So I created the following simple function for evaluating the trained model:
import torch
from torch.utils.data import DataLoader
from torchmetrics import MeanAbsolutePercentageError, MeanSquaredError, MeanAbsoluteError, R2Score
def compute_metrics(y_pred, y_true, device):
mape = MeanAbsolutePercentageError().to(device)(y_pred, y_true)
mse = MeanSquaredError().to(device)(y_pred, y_true)
mae = MeanAbsoluteError().to(device)(y_pred, y_true)
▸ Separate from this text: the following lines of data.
Simulation summary

When monoclinic F7GaSn(100) surface in P21 is calculated with r²SCAN+rVV10, the semilocal IP is 11.81 eV and the semilocal electron affinity χ = E_vac − EC is 7.73 eV.
We ran r²SCAN+rVV10 on monoclinic Li2Ca(CO3)2·2H2O(100) surface in P21/c and found that its semilocal IP is 6.10 eV and its semilocal electron affinity χ = E_vac − EC is 0.33 eV.
We ran r²SCAN+rVV10 on monoclinic As3Cs3GeNa2(001) surface in C2/m and found that its semilocal IP is 1.81 eV and its semilocal electron affinity χ = E_vac − EC is 0.77 eV.
When trigonal HgO6Zn5(10-10) surface in P31m is calculated with r²SCAN+rVV10, the semilocal IP is 6.03 eV and the semilocal electron affinity χ = E_vac − EC is 5.71 eV.
We ran r²SCAN+rVV10 on the (110) surface of SrCdGeS4 in Ama2 (against: water) and found that its semilocal IP is 6.48 eV and its semilocal electron affinity χ = E_vac − EC is 3.84 eV.
When a (10-14)-oriented surface of calcite (CCaO3) is calculated with r²SCAN+rVV10, the semilocal IP is 6.58 eV and the semilocal electron affinity χ = E_vac − EC is 0.79 eV.
We ran r²SCAN+rVV10 on orthorhombic I2Na2SrTe(001) surface in Pmmn (against: InP) and found that its semilocal IP is 4.87 eV and its semilocal electron affinity χ = E_vac − EC is 1.95 eV.
When trigonal MgNiO3(0001) surface in P-31c is calculated with r²SCAN+rVV10, the semilocal IP is 8.13 eV and the semilocal electron affinity χ = E_vac − EC is 6.73 eV.
When the (0001) surface of CsK3SeS in R-3m is calculated with DFT-r2SCAN, the semilocal IP is 2.38 eV and the semilocal electron affinity χ = E_vac − EC is -0.03 eV.
We ran r²SCAN+rVV10 on the (001) surface of AlTi4Ge2AsO16 in Pmma and found that its semilocal IP is 7.92 eV and its semilocal electron affinity χ = E_vac − EC is 6.28 eV.
We ran r²SCAN+rVV10 on the (0001) surface of RbBiSe2 in P63/mmc and found that its semilocal IP is 1.90 eV and its semilocal electron affinity χ = E_vac − EC is 0.51 eV.
When perovskite CaHfO3(010) surface is calculated with DFT-r2SCAN (remark: from the mean of two faces 1.5 eV apart; about 1.2 eV more on a face of like energy), the semilocal IP is 5.66 eV and the semilocal electron affinity χ = E_vac − EC is 0.62 eV.
When orthorhombic I2K2SrTe(010) surface in Ibam (against: InP) is calculated with r²SCAN+rVV10 (remark: from the mean of two faces 0.4 eV apart), the semilocal IP is 4.60 eV and the semilocal electron affinity χ = E_vac − EC is 1.49 eV.
We ran DFT-r2SCAN on rhombohedral Ca3O6W(11-20) surface in R3 (against: GaN) (remark: about 0.4 eV less on a face of like energy) and found that its semilocal IP is 6.66 eV and its semilocal electron affinity χ = E_vac − EC is 2.74 eV.
When triclinic O24S2Se4Sn3(001) surface in P-1 is calculated with r²SCAN+rVV10, the semilocal IP is 9.60 eV and the semilocal electron affinity χ = E_vac − EC is 6.53 eV.
When the (001) surface of MnNbO5 in P4/n is calculated with r²SCAN+rVV10, the semilocal IP is 8.15 eV and the semilocal electron affinity χ = E_vac − EC is 6.98 eV.
When rhombohedral F6PbZn(01-12) surface in R-3 is calculated with r²SCAN+rVV10, the semilocal IP is 10.23 eV and the semilocal electron affinity χ = E_vac − EC is 7.70 eV.
When orthorhombic As2Cs2GaLi(010) surface in Ibam is calculated with r²SCAN+rVV10, the semilocal IP is 1.61 eV and the semilocal electron affinity χ = E_vac − EC is 0.23 eV.
We ran r²SCAN+rVV10 on the (1-10) surface of V2Mo2O11 in P1 and found that its semilocal IP is 8.16 eV and its semilocal electron affinity χ = E_vac − EC is 6.62 eV.
When triclinic Ca4F30MgSn5(-211) surface in P-1 (atoms: as cut, against: CdTe) is calculated with r²SCAN+rVV10, the semilocal IP is 10.82 eV, the semilocal electron affinity χ = E_vac − EC is 4.67 eV, the ΔEc relative to CdTe without a hybrid functional is -0.34 eV, the VBO for holes coming from CdTe (non-hybrid DFT) is 5.32 eV and the semilocal min(CBO, VBO) vs. CdTe is -0.34 eV.
We ran r²SCAN+rVV10 on the (001) surface of BaAlON in Cmce and found that its semilocal IP is 3.56 eV and its semilocal electron affinity χ = E_vac − EC is 1.14 eV.
When trigonal Na8O24S6Si(0001) surface in P-3 is calculated with r²SCAN+rVV10, the semilocal IP is 7.05 eV and the semilocal electron affinity χ = E_vac − EC is 0.97 eV.
When the (010) surface of WMoO6 in Pmn21 is calculated with r²SCAN+rVV10, the semilocal IP is 8.47 eV and the semilocal electron affinity χ = E_vac − EC is 6.85 eV.
We ran DFT-r2SCAN on orthorhombic perovskite HfO3Sr(001) surface in Pnma (against: GaN) (remark: from the mean of two faces 1.7 eV apart; about 1.9 eV more on a face of like energy) and found that its semilocal IP is 5.21 eV and its semilocal electron affinity χ = E_vac − EC is 0.43 eV.
We ran r²SCAN+rVV10 on triclinic Cr2HfO8(011) surface in P-1 (remark: about 0.4 eV more on a face of like energy; the crystal distorts in a learned potential) and found that its semilocal IP is 8.40 eV and its semilocal electron affinity χ = E_vac − EC is 6.16 eV.
When trigonal K2O8P2Zr(0001) surface in P-3 is calculated with r²SCAN+rVV10, the semilocal IP is 5.91 eV and the semilocal electron affinity χ = E_vac − EC is 0.51 eV.
When the (010) surface of CsKSe2 in Pmc21 is calculated with r²SCAN+rVV10, the semilocal IP is 2.50 eV and the semilocal electron affinity χ = E_vac − EC is 0.98 eV.
When monoclinic ordered Sr0.5Ca0.5O2(100) surface in C2 is calculated with DFT-r2SCAN, the semilocal IP is 5.07 eV and the semilocal electron affinity χ = E_vac − EC is 1.37 eV.
When orthorhombic HN2O2Ra2V(001) surface in Pnma is calculated with r²SCAN+rVV10, the semilocal IP is 3.70 eV and the semilocal electron affinity χ = E_vac − EC is 0.34 eV.
When orthorhombic LiNaTe(100) surface in Pnma (against: InP) is calculated with r²SCAN+rVV10 (remark: about 0.9 eV more on a face of like energy), the semilocal IP is 3.60 eV and the semilocal electron affinity χ = E_vac − EC is 0.54 eV.
We ran DFT-r2SCAN on the (11-2) surface of Sm2MgZrO6 in P21/c (against: GaAs) (remark: 4f levels left out) and found that its semilocal IP is 6.94 eV and its semilocal electron affinity χ = E_vac − EC is 1.94 eV.
When hexagonal GaLa3S6SeZn(10-10) surface in P63 (against: water) is calculated with r²SCAN+rVV10, the semilocal IP is 5.42 eV and the semilocal electron affinity χ = E_vac − EC is 3.04 eV.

r2 = R2Score().to(device)(y_pred, y_true)
return mape, mse, mae, r2
def evaluate_model(model, dataset, device):
dataloader = DataLoader(dataset, batch_size=32, shuffle=True, drop_last=True)
with torch.no_grad():
model.eval()
ys = []
y_preds = []
for batch_idx, (X, y) in enumerate(dataloader):
y_pred = model(X)
ys.append(y)
y_preds.append(y_pred)
mape, mse, mae, r2 = compute_metrics(torch.cat(y_preds), torch.cat(ys), device)
print(f'MAPE: {mape:.4f}, MSE: {mse:.4f}, MAE: {mae:.4f}, R2: {r2:.4f}')
The function takes in the trained model, the dataset and the device and is supposed to print the MAPE, MSE, MAE and R2 metrics.
However I noticed that if I leave the shuffle
argument in DataLoader
as true
it will give me different output each time on the same model and data. Why could that be? I am accumulating all the predictions and computing the metric on all of them so the order shouldn’t matter.
Example output I am getting by calling the function few times with the same data:
MAPE: 1.0839, MSE: 0.4303, MAE: 0.4552, R2: 0.3663
MAPE: 1.0192, MSE: 0.4918, MAE: 0.4661, R2: 0.3544
MAPE: 0.9897, MSE: 0.4885, MAE: 0.4701, R2: 0.3661
Dataloader has 145 batches and even if I am dropping the last (not full one) it shouldn’t have such a strong effect I think. Is there some bug in this code?